A Vhdl Course For Electronics Engineering Technology
Author(s) -
Robert Nowlin,
R. Sundararajan
Publication year - 2020
Publication title -
papers on engineering education repository (american society for engineering education)
Language(s) - English
Resource type - Conference proceedings
DOI - 10.18260/1-2--6893
Subject(s) - vhdl , computer science , hardware description language , verilog , digital electronics , electronics , session (web analytics) , software engineering , electronic circuit design , multimedia , field programmable gate array , computer hardware , embedded system , electrical engineering , circuit design , engineering , world wide web , electronic circuit
Hardware Description Languages, VHDL and Verilog HDL, are being used extensively in industry to describe digital systems from very abstract levels down to gate levels and are in greater and greater use every day. Students who are trained in either of these languages have an advantage in the job market. The Electronics and Computer Engineering Technology Department at Arizona State University has offered a course in VHDL to both undergraduate and graduate students for the past three years.
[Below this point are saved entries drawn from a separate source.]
crystal & space group & system & measured & functional & remark & result \\
\hline
Tl$_2$H$_2$I$_3$Br & Fmm2 & -1% biaxial strain in the (001) plane & - & SCAN+rVV10 & - & energy difference ΔE with respect to the unstrained lattice 0.814 meV/atom; mean in-plane normal stress in the tension-positive convention -0.353 GPa \\
Al$_2$BaO$_4$ & P6$_3$22 & +1.5% uniaxial strain along [0001] & unstrained Al2BaO4 (H2_8, P6322): a = 5.22, c = 8.78 Å; unstrained Al2BaO4 (P63): density = 3.99 g/cm³ & DFT-HSE06 & - & unit cell dimension a 5.192 Å; c lattice constant 9.021 Å; crystallographic density D$_x$ 4.026 g/cc; mean NN distance 1.918 Å; smallest first-neighbour distance of oxygen 1.751 Å; first-shell O bond distance (max.) 1.756 Å \\
WHfN$_2$ & P$\bar{6}$m2 & - & - & RPA@r²SCAN & - & formation energy from the elements -0.7 eV per atom \\
CdSr$_2$Sb$_2$ & Cmc2$_1$ & -1% uniaxial strain along [001] & - & LAK & - & calculated E$_g$^dir 1.225 eV \\
Sc$_3$LuO$_6$ & R$\bar{3}$ & - & - & PET-OMat-S (machine-learned potential) & - & single-crystal elastic constant C44 56.01 GPa; Poisson's ratio (Voigt–Reuss–Hill average) 0.270; v$_L$ (polycrystal) 6.730 km/s; polycrystalline transverse sound velocity 3.777 km/s; Θ$_D$ (elastic) 530.8 K \\
InSbO4 & I-4 & - & - & DFT-HSE06 & - & formation energy from the elements -1.3 eV per atom \\
Rb$_2$I$_2$BrCl & Cm & +2.25% shear strain between [001] and [010] & - & DFT-HSE06 & - & calculated E$_g$^dir 3.014 eV \\
Zn$_3$Pd$_6$Mo$_2$Cr & Cmmm & - & - & DFT-PBEsol & not the ground state & lowest optical phonon frequency at Γ (imaginary shown as negative) 96.03 cm-1 \\
HfZr2Se3Te3 & P3m1 & - & - & r²SCAN+D3(BJ) & - & unit cell dimension a 3.856 Å; c lattice constant 19.57 Å; crystallographic density D$_x$ 6.460 g/cc; mean NN distance 2.776 Å; smallest first-neighbour distance of hafnium 2.691 Å; first-shell Hf bond distance (max.) 2.692 Å \\
Ge$_4$Si$_3$C & P3m1 & - & - & DFT-HSE06 & - & DOS within ~0.2 eV of E$_F$ 0.043 states/eV per atom \\
In$_2$Rh & Fm$\bar{3}$m & - & - & DFT-HSE06 & doubtful: it includes the strain energy of another functional's geometry & relative energy vs. the I4/mcm polymorph 53.96 meV/atom \\
Ga$_2$Al$_2$GeO$_8$ & C2/m & - & - & DFT-PBEsol & - & formation energy from the elements -2.3 eV per atom \\
Ag$_2$AuPd$_5$ & P2/m & - & - & DFT-PBEsol & - & calculated E$_g$ 0.0 eV \\
RuHf$_3$CN$_3$ & Pm$\bar{3}$m & - & - & SG4 & - & formation energy from the elements -1.1 eV per atom \\
TiAs2O6F2 & P-3m1 & - & - & rVV10 & doubtful & average electron effective mass 0.81 m0 \\
Pb$_2$TlKCl$_6$ & R3 & +2% biaxial strain in the (10-10) plane & - & DFT (LDA) & - & energy difference ΔE with respect to the unstrained lattice 0.856 meV/atom; mean in-plane normal stress in the tension-positive convention 0.250 GPa \\
Cs$_{3}$TaS$_{2}$Se$_{2}$ & Fmm2 & +2% biaxial strain in the (001) plane & - & DFT-HSE06 & - & lowest optical phonon frequency at Γ (imaginary shown as negative) 30.73 cm-1 \\
SnIn$_3$ & Pmmn & - & - & DFT-PBEsol & - & crystallographic density D$_x$ 7.395 g/cc; mean NN distance 3.230 Å; unit cell dimension a 5.469 Å; b-axis lattice constant 6.943 Å; c lattice constant 5.478 Å; average of the 12 shortest interatomic distances from the In site 3.356 Å \\
Hf$_3$CN$_2$ & Immm & - & - & vdW-DF3-opt2 & doubtful: it includes the strain energy of another functional's geometry & formation energy from the elements -1.7 eV per atom \\
PtV$_3$Hf$_2$ & R$\bar{3}$m & -0.75% uniaxial strain along [0001] & - & r²SCAN+D3(BJ) & - & atomic volume 16 A^3/atom \\
Si$_2$CGe & I$\bar{4}$2d & -2.25% biaxial strain in the (001) plane, other dimensions held & - & DFT-PBEsol & - & calculated E$_g$ 0.5 eV \\
GaIn$_3$NAs$_3$ & P3m1 & - & - & DFT-r2SCAN & without LO-TO splitting & highest Γ-point phonon frequency 500 cm-1 \\
GaB$_2$N$_3$ & P3m1 & - & - & HSE12 & - & calculated E$_g$^dir 5.591 eV \\
PtRuW$_2$ & P4/mmm & - & - & DFT-r2SCAN & - & DOS within ~0.2 eV of E$_F$ 0.477 states/eV per atom; ⟨v$_F$⟩ 6.365 10⁵ m/s; G$_{Hill}$ 177.5 GPa; E$_{VRH}$ 451.4 GPa; single-crystal elastic constant C11 467.5 GPa; single-crystal elastic constant C12 298.7 GPa \\
TlNaCs$_2$F$_6$ & Fm$\bar{3}$m & - & - & B3LYP & - & calculated E$_g$^dir 5.742 eV \\
Ca10CuAg & I4/mmm & - & - & BLYP & doubtful: it includes the strain energy of another functional's geometry & energy relative to the composition-weighted average of Ca$_5$Ag and Ca$_5$Cu in their P4/mmm forms 2.441 meV/atom \\
VZrSe$_3$Te & P3m1 & - & - & HSE12 & - & largest atomic spin magnetic moment 1.859 Bohr magnetons \\
H$_5$NBr$_2$ & Imm2 & - & - & rVV10 & - & G$_{Hill}$ 4.95 GPa; E$_{VRH}$ 13.40 GPa; Poisson's ratio (Voigt–Reuss–Hill average) 0.353 \\
Be2CdZn2S5 & R3m & - & - & DFT-PBEsol & - & average electron effective mass 0.23 m0 \\
VLa$_2$CdO$_6$ & R$\bar{3}$ & on the lattice of MgLa2VO6 & - & DFT-PBEsol & - & magnetic moment 0.1 μB per atom \\
ordered Mg$_{0.8}$Zn$_{0.2}$S & I$\bar{4}$m2 & on the lattice of Mg4ZnSe5 & - & DFT-HSE06 & - & calculated E$_g$^dir 3.473 eV \\
Zr2CO & R-3m & - & - & DFT-PBEsol & - & mean ρ$_0$ × λ over crystal directions 11.45 10⁻¹⁶ Ω m²; basal-plane resistivity scaling figure of merit (ρ$_{0λ}$) 9.056 10⁻¹⁶ Ω m²; c-axis resistivity scaling figure of merit (ρ$_{0λ}$) 24.33 10⁻¹⁶ Ω m²; Poisson's ratio (Voigt–Reuss–Hill average) 0.263; v$_L$ (polycrystal) 7.304 km/s; polycrystalline transverse sound velocity 4.144 km/s \\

Students learn the basics of the language in addition to many advanced techniques such as generate statements, guarded signals and block statements. An attractive serendipity of a course in VHDL is that students are forced to learn (or re-learn) more accurately how hardware elements operate because they can cannot model the hardware operation unless they understand it. Students learn to describe hardware operations using several VHDL modeling techniques such as behavioral and structural. The techniques of VHDL are re-enforced through a series of mini-projects and a major final project in which students learn to apply their VHDL knowledge on a commercial grade VHDL simulator. Another benefit that this course has engendered is that several of the graduate students have used their knowledge of the language to incorporate it as either a major or supplemental portion of their masters' projects.